While the Chinese investments and loans worth more than $46 billion will bring new industrial activity and a need for services, Pakistan may be unprepared for a rush of wares from its larger neighbour that it can’t compete against, said Atif Bajwa, chief executive officer at Bank Alfalah Ltd, the country’s sixth largest lender.
“There is going to be an influx of cheap goods coming in which will negatively affect our own industry, so what is our policy to address that?” Mr Bajwa said in an interview in Karachi, Pakistan’s commercial hub.
“If we don’t compete effectively through our industrial policy with that then we are not certain of our own future,” he said.
The administration of Pakistan’s Prime Minister Nawaz Sharif is targeting a growth rate of about 5.7 per cent in 2017, the fastest pace in a decade, riding on the wave of Chinese projects in new power plants and roads as part of a so-called China-Pakistan Economic Corridor. More than three quarters of the investments in Pakistan will be implemented this year.
Planning Minister Ahsan Iqbal in an interview in the capital Islamabad late on Friday dismissed Bajwa’s doubts.
“These are misfounded fears,” Mr Iqbal said. “We will build up Pakistan’s industrial zone capacity so we can increase our exports.”
Despite his concerns, Mr Bajwa believes there is every reason to be optimistic if the world’s sixth most populated nation can protect local industry, with the bank focusing on small and medium sized businesses.
“Along these new roads and along these new industrial activity that will be developed, there will be a need for services,” he said. “Meaning you will need hotels, restaurants, logistics and various other service industries to support this whole activity.”
The small- and medium-sized enterprises segment contributes to more than a quarter of the bank’s total loans and that share is expected to increase in the next two years, Mr Bajwa said, without disclosing exact details.

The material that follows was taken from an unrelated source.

1. ordered TiSSe0.5Te0.5 (Cm, monoclinic): r2SCAN+rVV10 density 4.557 g/cm³, mean distance to the nearest neighbour 2.493 Å, lattice constant a 13.80 Å, lattice constant b 3.513 Å, lattice constant c 6.122 Å, β of the conventional cell 115.8 °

The bank, which started operations 19 years ago, has a large consumer business and is the largest credit card provider in Pakistan.
“Small and medium sized enterprises is one segment that generally is the core of any growing economy or strong economy,” Mr Bajwa said. The bank’s shares have gained 50pc in the past year, compared with a 59pc gain in the nation’s benchmark index.
With elections looming next year, the government is expecting new power plants to end blackouts which have plagued Pakistan for years.
Mr Bajwa expects the growing economy and new projects to help them double deposits from 641bn rupees ($6.1bn) and advances from Rs328bn in the next five years. The bank will also increase branches to as many as 800 in three years from a current 650 outlets.
“The whole structure of this economy is beginning to change because of the CPEC dynamics,” said Mr Bajwa. “Once the infrastructure is laid out, the road network, the rail network, power plants, the port and the economic zone, one is expecting there will be significant spill over effect in the economy.”
Mr Sharif is also appealing to farmers after he intervened this month to extend a subsidy for fertiliser after funding ran out. The prime minister also removed some taxes to boost the country’s dwindling exports this month.
“There may be more government spending in the next year and a half, or two years, which will probably not be significant, but there will be some pressure on interest rates to inch up,” said Mr Bajwa.
The State Bank of Pakistan has kept its key rate unchanged at 5.75pc for the past three meetings, after lowering the discount rate by 375 basis points to 6.25pc since 2014.
“I don’t anticipate that there will be any pressure on interest rates to move up this year,” Mr Bajwa said. “If it happens it will be 25 basis points, not more than that.”